Rías Baixas, Day One
Another of the advantages of having friends in new places is that once in a while you get invited along on a mini-vacation to parts unknown. It also helps when that friend has a friend with a car making the whole thing even more fun. Thus began a three-day four-woman escapade to one of the most beautiful regions in all of Spain: las Rías Baixas, a series of four estuarine inlets located on the southwestern coast of Galicia. They are the Ría de Muros e Noia, the Ría de Arousa, the Ría de Pontevedra, and the Ría de Vigo … we limited our visit to the first one only — after all, there is only so much you can see in three days.

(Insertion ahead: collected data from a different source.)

Computed values

## Cs3LaSc2S6 in Cm, #8
PET-OMat-S (machine-learned potential) results
volume: 28.5 Å³/atom

## Cd3Ir2Ag in P4/mmm, #123
rev-vdW-DF2 results
density of states within about 0.4 eV of the Fermi level: 0.525 states/eV per atom

## wurtzite beryllium oxide in P63mc, #186
LDA (VWN) results
calculated band gap: 7.59 eV
experiment: band gap = 10.6 eV

## CdZnGe2Bi4 in I-4, -4.5% biaxial strain in the (001) plane, other dimensions held
r2SCAN results
density of states within about 0.2 eV of the Fermi level: 0.062 states/eV per atom
energy relative to the unstrained cell: 42.83 meV/atom
mean in-plane stress, positive in tension: -5.114 GPa

## BeCuAgGeS4 in I-4, #82, on the lattice of BeCuAgGeSe4
r2SCAN results
remark: without LO-TO splitting
highest zone-center phonon: 423 cm-1

## SrIrO6I in P312
r2SCAN+rVV10 results
electron effective mass: 1.11 m_e

## platinum manganese (MnPt) in Pmma, #51
PBEsol results
density of states within about 0.4 eV of the Fermi level: 0.642 states/eV per atom
highest zone-centre vibration of the computed cell: 244.0 cm⁻¹
largest spin moment on one atom: 3.356 μB
experiment: MnPt (P4/mmm): ordered moment = 4.3 μB (powder, for Mn, 295 K, neutron diffraction)

## NaF2 in C2/m, #12
HSE06 results
calculated smallest direct gap: 2.293 eV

My little group included Fely, Sagrario, and Ana, the car owner who didn’t want to drive making Sagra the default driver, however pleadingly I gazed at the steering wheel. I guess my international license didn’t look as appealing as her Spanish one (note to self: must get a Spanish driver’s license!). I did, however, get the job of the pilot, which may or may not have been such a great idea at times since the English-speaking Google Maps assistant made some interesting choices taking us through a variety of backroads I probably wouldn’t have chosen had we been in a hurry. Fortunately we were not in a hurry and nobody complained making the experience very entertaining not to mention educational: the Galician countryside is absolutely lovely and worth visiting.
First on the agenda was lunch, of course. Galicia is famous for its amazing seafood and we were not disappointed with our initial meal of the trip. We found a place in the small village of San Francisco, on the north side of the Ría de Muros e Noia, and, as it has become the norm here, the food was delicious. At Restaurante Antonio, we feasted on sepia (cuttlefish), pulpo (octopus), navajas (razor clams), and rape (monkfish), the oddly-named (at least for English-speakers) fish that has now become my favourite. The monkfish is a fantastically meaty fish, delicious in stews or simply pan-fried with a little olive oil, garlic, and lemon juice; I can’t recommend it enough.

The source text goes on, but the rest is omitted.